Since Superset enables users to run SQL queries directly against large-scale data warehouses like Google BigQuery, Snowflake, and Amazon Redshift. A significant risk in this environment is that a user, particularly one less familiar with SQL optimization, could inadvertently write a query that scans terabytes of data, incurring substantial and unexpected financial costs. Superset currently lacks a built-in "guardrail" to prevent this.

Proposed Solution: This feature would integrate Superset with the "dry run" or query cost estimation APIs that are provided by most major cloud data warehouses. Before executing a query from the SQL Lab or a dashboard, Superset would first send the query to the warehouse's estimation endpoint.
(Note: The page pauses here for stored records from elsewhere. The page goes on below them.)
Relaxed structures: amorphous SiO2/HfO2 with an oxide layer of 50% Nb and 50% Te

Each slab has the added oxide between SiO2 below and HfO2 above. Learned potentials melted, quenched and relaxed it. DFT then relaxed only its middle, for up to 12 steps.

A slab (Hf24Nb4O114Si24Te4), relaxed in r2SCAN:
170
Lattice="10.5 0 0 0 10.5 0 0 0 30" pbc="T T F"
O 7.592 0.254 5.289
O 5.003 0.852 5.279
O 8.409 8.034 5.294
O 10.147 10.115 5.515
O 2.281 0.068 5.566
O 4.732 4.597 5.729
O 7.334 5.437 5.666
O 6.743 2.852 5.835
Si 8.635 9.6 5.817
Si 6.46 1.243 5.949
O 3.147 2.494 6.032
O 2.041 4.934 6.003
Si 3.574 0.929 6.078
O 9.927 5.965 6.099
Si 8.407 6.592 6.125
Si 6.264 4.363 6.284
Si 3.355 4.049 6.418
Si 0.918 10.482 6.464
Si 0.693 5.272 6.87
O 0.814 1.424 7.186
O 8.428 9.501 7.426
O 6.341 0.931 7.542
O 0.218 3.897 7.535
O 3.861 0.274 7.553
O 7.872 6.981 7.617
O 5.873 8.886 7.733
O 0.94 9.397 7.668
O 6.105 4.55 7.916
O 3.555 4.084 8.043
O 1.153 6.205 8.098
Si 7.405 8.448 8.121
Si 5.293 10.36 8.194
Si 0.314 2.493 8.276
O 9.287 2.164 8.669
Si 4.897 4.13 8.957
Si 0.556 9.46 9.242
O 1.208 2.558 9.649
O 5.244 2.724 9.695
Si 0.994 6.485 9.655
O 7.626 8.586 9.691
O 9.787 10.369 9.713
O 0.335 7.959 9.784
O 5.141 10.293 9.803
Si 8.999 1.28 10.007
O 1.885 10.027 9.987
O 4.712 5.252 10.093
O 10.421 5.449 10.298
O 7.431 1.302 10.391
O 2.355 6.3 10.503
O 4.389 7.829 10.492
Si 6.351 2.453 10.879
O 7.176 3.857 10.98
Si 3.917 6.345 10.981
Si 4.895 9.256 11.025
Si 0.816 2.433 11.238
O 7.388 6.52 11.203
Si 7.589 8.124 11.225
O 9.768 1.963 11.281
Si 2.075 10.2 11.575
O 6.287 8.941 11.841
O 1.732 1.264 11.925
Si 7.555 5.09 11.931
Si 0.014 5.183 11.898
O 3.664 9.927 11.924
O 8.997 8.443 11.951
O 0.97 3.844 12.062
O 5.655 2.084 12.282
O 1.093 9.177 12.357
O 9.058 4.832 12.475
O 4.191 6.095 12.55
O 0.448 6.602 12.577
Si 10.392 8.138 12.755
O 6.634 5.165 13.238
Te 4.041 2.041 13.574
Nb 5.129 5.447 14.318
O 9.988 8.337 14.293
O 4.553 3.687 14.401
O 4.927 0.771 14.586
O 9.229 0.512 14.764
Te 3.997 8.664 14.788
O 7.056 9.411 14.84
O 2.643 2.144 15.17
O 3.943 6.794 15.153
O 2.261 9.121 15.316
Te 8.968 2.319 15.368
Nb 8.769 9.186 15.49
O 7.098 1.996 15.603
O 6.242 5.567 15.785
Nb 6.223 0.318 16.143
O 4.889 9.133 16.356
O 8.487 7.529 16.471
O 8.741 4.131 16.727
O 10.332 9.749 16.819
O 9.731 1.811 17.029
Nb 2.542 2.426 16.997
O 7.814 10.348 17.037
Hf 7.717 5.875 17.173
Te 1.569 9.137 17.327
O 1.111 3.47 17.384
O 3.994 3.533 17.372
O 2.47 0.333 17.475
O 5.155 0.918 17.529
Hf 9.403 0.246 18.52
Hf 9.728 3.462 18.506
O 6.341 6.411 18.596
O 8.703 5.247 18.944
O 8.184 2.098 18.972
O 2.901 2.109 19.101
O 3.184 8.806 19.072
O 0.725 9.698 19.138
Hf 4.138 0.252 19.164
O 8.498 9.162 19.172
O 3.525 5.595 19.311
Hf 4.323 3.661 19.393
Hf 4.731 7.349 19.529
O 0.064 1.657 19.601
O 5.559 9.353 19.649
O 0.752 4.066 20.045
O 5.243 1.72 20.086
O 6.074 4.107 20.158
O 0.8 7.153 20.324
Hf 7.441 5.644 20.532
Hf 1.623 2.209 20.644
Hf 7.143 2.238 20.644
Hf 1.919 5.609 20.633
Hf 1.8 8.827 20.628
Hf 7.31 8.953 20.664
O 2.783 0.306 20.975
O 5.962 7.163 20.985
O 3.11 3.745 21.122
O 8.01 0.372 21.153
O 8.358 3.833 21.193
O 8.454 7.308 21.185
O 3.231 7.361 21.16
O 1.894 2.071 22.771
O 7.143 2.075 22.782
O 1.891 5.575 22.776
O 7.138 5.577 22.788
O 1.89 9.067 22.771
O 7.137 9.07 22.784
O 4.423 2.071 22.973
O 9.67 2.073 22.977
O 4.421 5.571 22.969
O 9.667 5.572 22.976
O 4.419 9.068 22.978
O 9.666 9.068 22.98
Hf 3.309 0.319 23.255
Hf 8.558 0.32 23.266
Hf 3.307 3.82 23.254
Hf 8.555 3.821 23.269
Hf 3.304 7.319 23.257
Hf 8.551 7.321 23.271
Hf 0.647 2.069 24.36
Hf 5.892 2.069 24.366
Hf 0.642 5.569 24.362
Hf 5.887 5.57 24.369
Hf 0.646 9.067 24.361
Hf 5.891 9.068 24.369
O 1.94 0.317 24.725
O 7.188 0.322 24.737
O 1.941 3.816 24.729
O 7.187 3.817 24.744
O 1.941 7.322 24.735
O 7.187 7.324 24.749
O 4.745 0.321 24.789
O 10 0.321 24.789
O 4.744 3.823 24.786
O 10 3.823 24.791
O 4.744 7.317 24.789
O 9.998 7.317 24.793

A slab (Hf24Nb4O114Si24Te4), relaxed in r2SCAN:
170
Lattice="10.5 0 0 0 10.5 0 0 0 30" pbc="T T F"
O 1.678 7.81 5.209
O 2.26 10.498 5.442
O 1.025 2.388 5.652
O 1.518 5.007 5.707
O 9.948 6.637 5.674
O 4.038 8.484 5.861
O 7.526 5.428 5.98
Si 1.042 6.544 5.991
Si 2.509 8.99 5.967
Si 2.102 1.363 6.317
O 3.497 2.172 6.307
O 5.216 6.1 6.342
O 5.747 3.474 6.382
Si 0.705 3.779 6.427
O 9.637 4.157 6.4
O 5.687 0.768 6.467
Si 9.001 5.64 6.529
Si 6.244 4.941 6.828
Si 4.978 2.168 6.922
Si 4.938 7.596 6.87
O 6.199 8.6 7.142
O 2.074 9.091 7.52
O 1.365 6.654 7.59
Si 6.011 10.142 7.608
O 1.629 1.094 7.866
O 0.963 3.523 8.029
O 8.922 6.267 8.021
O 4.189 7.248 8.238
O 7.383 0.137 8.276
O 9.574 1.588 8.325
O 6.573 4.87 8.435
Si 1.471 7.997 8.515
O 4.911 2.234 8.565
O 4.709 10.22 8.634
Si 0.591 2.062 8.669
O 10.448 8.305 8.942
Si 8.236 1.189 9.144
Si 9.2 7.293 9.261
O 7.368 2.505 9.418
Si 4.397 1.007 9.553
O 7.771 8.039 9.656
Si 6.822 3.975 9.778
Si 3.85 7.172 9.797
O 2.393 7.908 9.847
O 2.889 0.635 9.953
O 0.918 2.204 10.258
O 3.625 5.728 10.431
O 8.772 0.478 10.507
O 5.156 7.832 10.492
O 5.5 3.979 10.694
O 7.991 4.589 10.697
O 9.588 6.55 10.657
Si 6.689 8.082 10.859
O 5.104 1.248 10.98
Si 1.838 1.112 11.065
O 0.78 10.471 11.469
Si 8.581 5.748 11.639
O 6.626 9.431 11.726
Si 9.691 0.122 11.791
Te 4.181 4.553 11.93
O 7.181 6.804 11.889
O 2.789 1.61 12.288
Si 4.437 1.509 12.463
O 9.275 9.238 12.493
O 9.526 1.276 12.912
O 5.074 5.857 12.896
O 4.941 2.916 13.051
O 9.051 5.319 13.065
Si 6.063 9.634 13.263
O 4.882 0.226 13.35
Si 6.396 6.747 13.566
O 5.552 8.159 13.72
Si 8.676 9.108 14.012
Te 8.917 2.635 14.08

If the estimated data to be scanned or the computed cost exceeds a user-configurable threshold, Superset would present a clear warning to the user, such as: "This query will process an estimated 5TB of data. Are you sure you wish to continue?".

Impact: This contribution would add a critical layer of financial governance and safety to Superset, making it a more robust and trustworthy tool for enterprise environments. It would prevent costly mistakes, encourage more efficient query writing, and provide administrators with greater control over resource usage.

Comment From: betodealmeida

I like the idea!

We do have a query cost estimation feature, supported only in BigQuery these days, it requires the ESTIMATE_QUERY_COST feature flag to be enabled. We could extend it to have another flag with a threshold, adding the hebavior you suggested.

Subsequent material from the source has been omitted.